Exercise aim:
Please retype exactly, and with nothing added, the lines of the material from the one with "Sr 7.793 11.721 3.905" through the final one.
+ + + + +
Relaxed structures from a DFT study of C on O's site in SrTiO3 (Pm-3m)

They can include metastable forms and reference structures, such as a clean host or a free molecule. Learned potentials proposed many of the starting structures, and made any amorphous part.

A periodic cell (CO77Sr26Ti26, charge +2), relaxed in r2SCAN:
130
Lattice="11.72 3.9067 0 0 11.72 -3.9067 3.9067 0 11.72" pbc="T T T"
O 1.983 7.821 -1.976
Ti 1.953 9.765 -1.958
O 3.892 9.833 -2.028
Ti 5.86 9.784 -1.963
Ti 9.785 9.79 -1.969
O 5.876 11.715 -2.001
O 9.761 11.726 -1.967
O 7.824 13.669 -2.02
Ti 9.779 13.677 -1.957
O 5.822 7.814 -1.941
O 7.808 9.762 -1.887
O 1.845 11.746 -1.932
O 11.715 13.654 -1.899
Sr 7.773 3.807 -0.059
O 9.439 5.863 -0.088
Sr 7.775 7.916 -0.063
Sr 11.723 7.87 -0.077
O 1.965 1.944 0.036
O 5.802 1.962 -0.008
Sr 3.905 3.89 -0.006
O 1.821 5.868 -0.004
O 6.091 5.856 0.016
Sr 3.898 7.831 0.01
O 2.016 9.75 0.001
O 5.784 9.785 -0.011
O 9.867 9.784 -0.014
Sr 3.924 11.717 0.013
Sr 7.825 11.716 -0.009
Sr 11.721 11.703 -0.002
O 9.719 13.671 -0.015
Ti 9.546 5.858 1.718
O 3.9 5.801 1.789
Ti 2.035 1.953 1.946
O 9.738 3.938 1.899
Ti 1.957 5.869 1.934
O 5.834 7.804 1.934
O 9.748 7.796 1.895
Ti 5.871 9.767 1.947
O 7.812 9.755 1.865
O 9.734 11.734 1.939
Ti 9.747 13.647 1.949
O 11.723 13.633 1.923
O 3.94 1.949 2.048
Ti 5.892 1.949 1.951
O 1.851 3.886 1.952
O 5.883 3.905 1.957
Ti 5.835 5.855 2.015
O 1.994 7.801 1.961
Ti 1.982 9.748 1.981
O 3.913 9.782 2.017
Ti 9.779 9.751 1.952
O 5.875 11.72 1.968
O 13.667 15.616 1.962
O 11.716 9.807 2.051
C 11.585 5.866 2.163
O 7.771 5.874 2.35
O 10.91 5.867 3.263
O 5.948 1.926 3.907
O 1.95 1.963 3.945
Sr 7.784 3.821 3.93
Sr 3.913 3.896 3.93
O 2.084 5.853 3.91
O 5.612 5.871 3.922
Sr 3.905 7.832 3.924
Sr 7.781 7.899 3.925
O 5.93 9.761 3.903
O 9.696 9.787 3.886
Sr 3.913 11.72 3.889
Sr 7.802 11.723 3.898
Sr 11.722 11.749 3.91
O 9.805 13.723 3.893
O 13.629 13.663 3.908
Sr 11.82 3.688 4.026
Sr 11.846 8.035 4.022
O 7.865 5.867 5.551
O 9.8 3.967 5.707
O 9.802 7.766 5.692
O 3.928 1.954 5.801
O 5.876 3.913 5.85
Ti 5.906 5.861 5.849
Ti 13.653 5.864 5.818
O 3.915 9.789 5.8
Ti 9.772 9.779 5.849
O 11.723 9.818 5.794
O 9.734 11.72 5.843
Ti 5.839 1.944 5.856
O 7.819 1.979 5.933
O 5.873 7.815 5.873
O 13.676 7.829 5.883
Ti 5.863 9.769 5.857
O 7.818 9.752 5.924
Ti 13.738 9.802 5.887
O 5.869 11.724 5.86
O 13.709 11.728 5.855
O 11.715 13.645 5.903
Ti 9.748 13.677 5.854
Ti 13.677 13.68 5.862
O 3.929 5.865 6.033
Ti 9.765 5.861 6.036
O 11.71 5.866 6.025
O 5.784 1.963 7.834
Sr 3.917 3.909 7.796
Sr 7.783 3.856 7.846
Sr 11.737 3.866 7.816
O 6.072 5.854 7.802
O 9.523 5.869 7.801
O 13.822 5.859 7.801
Sr 3.924 7.829 7.819
Sr 7.792 7.869 7.844
Sr 11.752 7.87 7.81
O 9.824 9.708 7.786
O 5.796 9.789 7.814
O 13.577 9.79 7.816
Sr 3.911 11.668 7.75
Sr 7.819 11.718 7.786
Sr 11.73 11.715 7.8
O 13.735 13.673 7.801
O 11.684 5.885 9.507
O 3.926 5.871 9.635
O 7.796 1.964 9.736
Ti 13.65 5.872 9.66
Ti 5.83 1.946 9.761
O 5.848 3.907 9.776
O 9.775 3.912 9.764
O 13.643 3.908 9.752
Ti 5.891 5.86 9.758
O 13.678 7.82 9.75
O 3.878 1.94 9.906
Ti 9.786 5.868 9.866
O 7.826 5.842 9.956

A periodic cell (CO77Sr26Ti26, charge +4), relaxed in r2SCAN:
130
Lattice="11.72 3.9067 0 0 11.72 -3.9067 3.9067 0 11.72" pbc="T T T"
O 2.178 7.823 -1.952
Ti 1.939 9.605 -1.958
O 7.795 9.647 -1.959
Ti 9.744 9.713 -1.966
Ti 5.835 9.807 -1.963
O 11.719 9.908 -1.956
O 3.848 10.083 -1.957
O 9.565 11.725 -1.971
O 6.053 11.759 -1.963
O 11.73 13.346 -1.97
Ti 9.84 13.527 -1.958
O 7.876 13.961 -1.955
O 5.694 7.846 -1.94
Sr 7.781 3.917 -0.082
Sr 7.746 7.854 -0.063
Sr 11.711 7.86 -0.061
O 1.858 1.887 0.042
O 5.877 1.971 0.003
Sr 3.943 3.936 -0.043
O 1.939 5.843 -0.004
O 9.802 5.832 0.019
O 5.862 5.857 0.001
Sr 3.931 7.802 0.024
O 5.841 9.787 -0.004
O 9.768 9.773 -0.009
O 1.917 9.904 -0.038
Sr 7.797 11.699 0.02
Sr 11.71 11.693 0.041
O 9.797 13.746 -0.026
Sr 3.97 11.707 0.074
O 0.899 0.351 1.949
O 3.87 1.764 1.943
Ti 2.105 2.062 1.947
O 10.417 4.003 1.95
C 11.448 4.812 1.947
Ti 1.923 5.925 1.948
O 3.883 5.881 1.946
Ti 9.625 6.012 1.941
O 1.929 7.817 1.879
O 5.916 7.789 1.932
O 9.836 7.804 1.943
O 7.823 9.752 1.93
Ti 9.759 9.835 1.949
O 9.769 11.723 1.923
O 7.811 13.637 1.927
Ti 5.996 1.979 1.951
O 1.879 3.868 1.963
O 5.702 3.897 1.962
O 7.822 5.678 1.956
Ti 5.793 5.845 1.952
O 3.908 9.712 1.952
Ti 5.872 9.746 1.951
Ti 1.974 9.766 1.983
O 11.712 9.768 1.959
O 1.988 11.714 2.028
O 5.835 11.711 1.978
Ti 9.731 13.682 1.987
O 11.715 13.656 2.014
O 1.871 1.871 3.857
O 5.869 1.951 3.896
O 9.813 5.838 3.871
O 1.951 5.892 3.892
O 5.86 5.884 3.904
Sr 3.911 7.814 3.92
Sr 7.777 7.844 3.947
O 5.886 9.723 3.9
O 9.748 9.774 3.893
Sr 3.907 11.71 3.854
Sr 7.793 11.721 3.905
Sr 11.695 11.738 3.916
O 13.677 13.609 3.901
O 9.715 13.653 3.913
Sr 3.944 3.942 3.953
Sr 7.792 3.909 3.978
Sr 11.709 7.88 3.973
Sr 11.725 3.808 4.326
O 3.901 1.979 5.828
O 5.894 3.908 5.842
O 3.908 5.829 5.848
O 7.819 5.893 5.834
O 9.797 7.817 5.838
O 13.645 7.81 5.795
Ti 5.878 9.735 5.837
O 3.905 9.758 5.798
O 5.898 11.721 5.789
O 11.713 13.626 5.843
Ti 13.636 13.635 5.838
Ti 5.858 1.947 5.854
O 9.731 3.907 5.908
Ti 5.86 5.843 5.861
O 11.719 5.834 5.895
Ti 9.757 5.887 5.869
Ti 13.668 5.881 5.867
O 5.841 7.816 5.914
O 7.808 9.725 5.865
Ti 9.762 9.782 5.851
O 11.714 9.791 5.851
Ti 13.674 9.764 5.855
O 9.713 11.726 5.86
O 13.691 11.717 5.903
Ti 9.748 13.688 5.863
Sr 3.903 11.612 7.386
Sr 7.864 11.711 7.73
O 5.878 1.988 7.806
Sr 3.906 3.894 7.788
Sr 7.814 3.909 7.81
O 5.864 5.848 7.819
O 9.749 5.898 7.815
O 13.671 5.922 7.8
Sr 3.904 7.751 7.753
Sr 7.837 7.793 7.779
Sr 11.697 7.822 7.808
O 13.672 9.74 7.807
O 9.742 9.773 7.812
O 5.83 9.906 7.844
Sr 11.702 11.688 7.773
O 13.689 13.762 7.822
+ + + + +
Result:
Sr 7.793 11.721 3.905
Sr 11.695 11.738 3.916
O 13.677 13.609 3.901
O 9.715 13.653 3.913
Sr 3.944 3.942 3.953
Sr 7.792 3.909 3.978
Sr 11.709 7.88 3.973
Sr 11.725 3.808 4.326
O 3.901 1.979 5.828
O 5.894 3.908 5.842
O 3.908 5.829 5.848
O 7.819 5.893 5.834
O 9.797 7.817 5.838
O 13.645 7.81 5.795
Ti 5.878 9.735 5.837
O 3.905 9.758 5.798
O 5.898 11.721 5.789
O 11.713 13.626 5.843
Ti 13.636 13.635 5.838
Ti 5.858 1.947 5.854
O 9.731 3.907 5.908
Ti 5.86 5.843 5.861
O 11.719 5.834 5.895
Ti 9.757 5.887 5.869
Ti 13.668 5.881 5.867
O 5.841 7.816 5.914
O 7.808 9.725 5.865
Ti 9.762 9.782 5.851
O 11.714 9.791 5.851
Ti 13.674 9.764 5.855
O 9.713 11.726 5.86
O 13.691 11.717 5.903
Ti 9.748 13.688 5.863
Sr 3.903 11.612 7.386
Sr 7.864 11.711 7.73
O 5.878 1.988 7.806
Sr 3.906 3.894 7.788
Sr 7.814 3.909 7.81
O 5.864 5.848 7.819
O 9.749 5.898 7.815
O 13.671 5.922 7.8
Sr 3.904 7.751 7.753
Sr 7.837 7.793 7.779
Sr 11.697 7.822 7.808
O 13.672 9.74 7.807
O 9.742 9.773 7.812
O 5.83 9.906 7.844
Sr 11.702 11.688 7.773
O 13.689 13.762 7.822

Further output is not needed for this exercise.